By the time he actually had to put his head in the pillory, copies of his poem had circulated around London, and the crowd had turned from blaming Defoe to being on his side. Instead of throwing eggs and rocks at Defoe, which was the usual treatment of criminals in the pillory, they threw flowers and chanted the words to his poem.

After his time in the pillory, Defoe was taken to prison, but Robert Harley, who became the Earl of Oxford, managed to get him out in return for his work as an intelligence agent and a political writer. It wasn't until he was almost 60 that Defoe started writing fiction. In 1719, he published The Life and Strange Adventures of Robinson Crusoe.

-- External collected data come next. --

Cu 15.653 -0.514 8.745
Cu 11.201 -0.447 8.745
Te 13.452 1.089 8.739
Cs 6.68 4.188 8.725
Cu 6.689 -0.495 8.8
Cu 20.118 -0.52 8.771
Te 4.446 1.039 8.828
Te 17.888 1.031 8.755
Te 8.928 1.06 8.79
Cs 11.201 4.178 8.803
Cs 15.664 4.229 8.781
Te 11.218 -2.005 10.887
Te 15.587 -2.042 10.883
Te 20.103 -2.046 10.934
Te 13.397 6.525 10.949
Th 17.804 -0.081 11.658
Th 8.995 -0.036 11.661

Te in place of one Cs atom (Cs7Cu8Te25Th8, charge -1), relaxed in r2SCAN:
48
Lattice="6.7049 8.5494 0 4.4699 0 11.6946 11.1748 -8.5494 0" pbc="T T T"
Th 8.931 0.041 0.021
Th 11.169 -8.273 0.055
Te 6.692 2.04 0.815
Te 11.149 2.084 0.8
Te 2.7 2.118 0.891
Te 15.187 2.119 0.892
Te 11.173 -5.404 1.041
Te 4.52 -1.099 2.934
Te 8.992 -1.074 2.918
Te 13.263 -1.116 2.941
Te 17.86 -0.905 2.904
Cu 6.788 0.453 2.933
Cu 11.134 0.538 2.938
Cs 8.892 4.418 2.903
Cu 2.378 0.515 2.968
Cu 15.388 0.49 2.976
Cs 6.773 -4.097 3.147
Cs 15.617 -4.032 3.11
Te 13.426 -6.491 5.084
Te 6.709 2.031 5.062
Te 15.616 2.04 5.094
Te 11.15 2.068 5.091
Th 4.458 -0.012 5.835
Th 8.946 -0.027 5.829
Th 13.391 -0.018 5.838
Th 17.874 0.039 5.848
Te 15.653 -2.058 6.631
Te 8.918 6.484 6.631
Te 6.697 -2.066 6.665
Te 11.168 -2.065 6.654
Cs 13.425 -4.419 8.748
Cu 15.609 -0.457 8.732
Te 4.482 1.042 8.743
Cu 6.727 -0.514 8.8
Cu 11.183 -0.527 8.784
Cu 20.104 -0.509 8.767
Te 8.953 1.015 8.771
Te 17.869 1.036 8.779
Te 13.375 1.062 8.764
Cs 11.156 4.178 8.822
Cs 15.62 4.162 8.811
Cs 6.724 4.171 8.898
Te 15.563 -2.011 10.822
Te 11.242 -2.115 10.91
Te 20.185 -1.959 10.963
Te 13.316 6.564 10.972
Th 8.997 -0.132 11.657
Th 17.799 -0.105 11.689

Te in place of one Cs atom (Cs7Cu8Te25Th8, charge -3), loosely relaxed in r2SCAN:
48
Lattice="6.7049 8.5494 0 4.4699 0 11.6946 11.1748 -8.5494 0" pbc="T T T"
Th 13.463 -0.036 0.019
Th 9.094 -0.642 0.094
Th 4.518 -0.013 0.101
Th 6.71 8.411 0.076
Te 11.133 1.878 0.749
Te 2.2 1.937 0.823
Te 6.83 1.872 0.775
Te 15.721 1.823 0.861
Te 9.682 -3.408 1.082
Cs 15.496 -4.201 2.835
Cs 8.976 4.235 2.88
Cs 6.74 -4.173 2.983
Te 17.914 -1.197 2.991
Te 4.507 -1.076 3.022
Te 13.306 -1.108 2.971
Cu 15.596 0.293 2.963
Cu 2.247 0.399 2.957
Cu 11.239 0.601 3.043
Cu 6.587 0.651 3.091
Te 8.867 -0.72 3.166
Te 13.425 -6.513 5.034
Te 15.672 2.014 4.997
Te 6.619 2.2 5.221
Te 11.234 2.157 5.193
Th 4.469 0.044 5.915
Th 13.429 0.007 5.889
Th 17.895 0.024 5.855
Th 8.948 0.099 5.975
Te 15.673 -2.09 6.517
Te 6.71 -2.014 6.698
Te 11.147 -2.018 6.653
Te 8.971 6.488 6.67
Cu 15.816 -0.33 8.451
Te 18.027 1.162 8.742
Cs 6.773 4.095 8.658
Cs 15.625 4.055 8.669
Cu 11.105 -0.482 8.759
Cu 20.146 -0.521 8.816
Cs 11.263 4.089 8.818
Cs 13.511 -4.302 8.939
Cu 6.732 -0.51 8.856
Te 13.442 0.907 8.869
Te 4.487 1.017 8.87
Te 8.93 1.099 8.908
Te 16.069 -1.986 10.399
Te 10.961 -2.145 10.801
Te 20.152 -2.173 10.889
Te 13.476 6.42 10.948

Te in place of one Cs atom (Cs7Cu8Te25Th8, charge -2, atomic moments summing to 0.6 μB), loosely relaxed in r2SCAN:
48
Lattice="6.7049 8.5494 0 4.4699 0 11.6946 11.1748 -8.5494 0" pbc="T T T"
Th 9.092 -0.48 0.099
Th 4.513 -0.02 0.114
Th 13.494 -0.026 0.095
Th 6.73 8.428 0.081
Te 6.834 1.88 0.781
Te 11.15 1.91 0.757
Te 2.215 1.956 0.833
Te 10.039 -3.294 0.906
Te 15.73 1.883 0.902
Cs 6.871 -4.166 2.895
Cs 15.496 -4.208 2.866
Cs 8.962 4.272 2.888
Te 17.897 -1.178 2.997
Te 4.481 -1.083 3.025
Te 13.309 -1.12 2.991
Cu 15.579 0.327 2.997
Cu 2.216 0.429 2.975
Cu 11.174 0.524 2.993
Te 8.82 -0.851 3.149
Cu 6.572 0.608 3.076
Te 15.661 2.011 5.041
Te 13.413 -6.513 5.07
Te 11.207 2.119 5.122
Te 6.634 2.165 5.207
Th 4.461 0.026 5.919
Th 13.404 0.005 5.886
Th 17.891 0.011 5.858
Th 8.936 0.082 5.971
Te 15.653 -2.097 6.494
Te 6.713 -2.026 6.692
Te 11.134 -2.025 6.668
Te 8.954 6.476 6.66
Cu 15.692 -0.305 8.387
Cs 6.775 4.048 8.671
Cs 15.635 4.084 8.706
Cu 6.736 -0.52 8.849
Cu 11.134 -0.522 8.804
Cu 20.141 -0.545 8.812
Te 17.964 1.075 8.786
Cs 11.24 4.121 8.81
Cs 13.479 -4.336 8.87
Te 4.479 1.007 8.87
Te 13.406 0.956 8.873
Te 8.952 1.061 8.905
Te 16.014 -1.952 10.384
Te 20.137 -2.152 10.919
Te 11.035 -2.147 10.883
Te 13.48 6.423 10.952

Te in place of one Cu atom (Cs8Cu7Te25Th8, charge +3), loosely relaxed in r2SCAN:
48
Lattice="6.7049 8.5494 0 4.4699 0 11.6946 11.1748 -8.5494 0" pbc="T T T"
Th 4.41 0.004 0.026
Te 8.984 -6.422 0.73
Te 6.689 2.06 0.707
Te 11.134 2.045 0.753
Te 2.257 2.107 0.782
Cs 11.205 -4.108 2.916
Te 4.394 -1.053 2.93
Te 8.415 -1.012 2.905
Te 13.936 -1.005 2.916
Te 17.939 -1.009 2.91
Te 11.174 0.164 2.903
Cu 2.24 0.551 2.921
Cu 6.362 0.673 2.918
Cu 15.952 0.704 2.926
Cs 4.54 4.285 2.925
Cs 13.377 4.272 2.929
Cs 8.865 4.409 2.942
Te 13.409 -6.436 5.057
Te 11.17 2.006 5.086
Te 6.689 2.078 5.122
Te 15.684 2.107 5.124
Th 17.952 0.014 5.823
Th 13.618 -0.088 5.939
Th 4.414 0.032 5.859
Th 8.76 -0.096 5.966
Te 11.214 -2.008 6.474
Te 6.601 -2.13 6.634
Te 15.746 -2.084 6.734
Te 8.949 6.482 6.662
Cs 8.953 -4.34 8.569
Cu 6.712 -0.527 8.745
Cu 11.177 -0.531 8.667
Cs 13.459 -4.401 8.763
Cu 15.661 -0.488 8.849
Cu 20.137 -0.518 8.798
Te 4.488 1.036 8.766
Te 8.951 1.038 8.76
Te 13.405 1.072 8.762
Te 17.9 1.073 8.771
Cs 6.733 4.136 8.855
Cs 11.154 4.187 8.896
Te 11.077 -2.127 10.786
Te 20.174 -2.07 10.939
Te 13.429 6.477 10.891
Te 15.661 -1.979 11.034
Th 13.222 -0.117 11.572
Th 18.058 -0.023 11.572
Th 4.533 0.04 11.676

Te in place of one Cu atom (Cs8Cu7Te25Th8, charge +1), loosely relaxed in r2SCAN:
48
Lattice="6.7049 8.5494 0 4.4699 0 11.6946 11.1748 -8.5494 0" pbc="T T T"
Th 8.967 0.145 0.043
Th 13.363 0.185 0.085
Te 11.129 2.378 0.302
Te 9.004 -6.346 0.75
Te 6.656 2.167 0.719
Te 2.251 2.131 0.78
Te 11.219 -0.567 2.842
Cs 13.274 4.245 2.806
Cs 8.923 4.423 2.8
Te 8.261 -1.102 2.875
Te 14.139 -1.069 2.921
Te 4.377 -0.966 2.912
Te 17.97 -0.954 2.942
Cu 6.382 0.73 2.9
Cu 15.998 0.783 2.924
Cs 11.182 -4.269 3.039
Cu 2.235 0.621 2.954
Cs 4.587 4.235 3.012
Te 11.148 1.629 4.616
Te 13.417 -6.432 5.142
Te 6.772 2.034 5.148
Te 15.616 2.061 5.173
Th 8.828 -0.218 5.888
Th 13.527 -0.18 5.931
Th 4.436 0.036 5.858
Th 17.93 0.028 5.9
Te 6.58 -2.14 6.647
Te 11.2 -2.137 6.628
Te 8.959 6.494 6.649
Te 15.745 -2.123 6.726
Cu 6.707 -0.51 8.729
Cu 11.161 -0.522 8.712
Te 8.955 1.028 8.677
Te 13.378 1.019 8.725
Cs 15.64 4.17 8.665
Cu 15.656 -0.507 8.803
Cu 20.171 -0.459 8.754
Te 17.899 1.034 8.803
Te 4.503 1.081 8.756
Cs 13.411 -4.379 8.901
Cs 6.755 4.189 8.925
Cs 11.127 4.224 8.983
Te 11.201 -1.948 10.911
Te 13.413 6.553 10.908
Te 15.653 -1.983 11.028
Te 20.072 -1.903 10.956
Th 15.656 -8.477 11.685
Th 8.935 0.048 11.659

It's the birthday of poet and novelist Kim Addonizio, (books by this author) born in Washington, D.C. (1954). Her dad was a sportswriter for The Washington Post, and her mom was the tennis champion Pauline Betz. She's the author of Tell Me (2000) and What Is This Thing Called Love (2004), and her fifth book of poetry, Lucifer at the Starlite, is coming out this fall.

When someone asked her what helps her write, she said: "Clearing the decks, in all ways. Shutting out the world, cleaning the room, not answering the phone. … I load up on the errands and other responsibilities on different days, so I can get up in the morning on a writing day and feel it stretching out ahead of me."

It's the birthday of children's fantasy writer J.K. Rowling, (books by this author) born Joanne Rowling in Yate, England (1965).

Rowling grew up in rural England. She tried writing a couple of novels, but never finished them. One day on a cross-country train trip, the idea of Harry Potter just appeared in her mind. She didn't have a pen to write things down, so she said: "Rather than try to write it, I had to think it. And I think that was a very good thing. I was besieged by a mass of detail, and if it didn't survive that journey, it probably wasn't worth remembering." As soon as she got home, she started writing what she did remember.

But her personal life was falling apart. She said: "A mere seven years after my graduation day, I had failed on an epic scale. An exceptionally short-lived marriage had imploded, and I was jobless, a lone parent, and as poor as it is possible to be in modern Britain, without being homeless. … I was set free, because my greatest fear had been realized, and I was still alive, and I still had a daughter whom I adored, and I had an old typewriter and a big idea. And so rock bottom became the solid foundation on which I rebuilt my life."

It took J.K. Rowling awhile to find a publisher for her novel, but finally it was published: Harry Potter and the Philosopher's Stone (published in the U.S. as Harry Potter and the Sorcerer's Stone). It started with a print run of 1,000 copies. The last book in the series, Harry Potter and the Deathly Hallows (2007), had a first print run of 12 million copies in the United States, the largest first printing of any book in history. Altogether, the series has sold more than 400 million copies. She said, "I would like to think that readers enjoy my stories because they are simply good stories."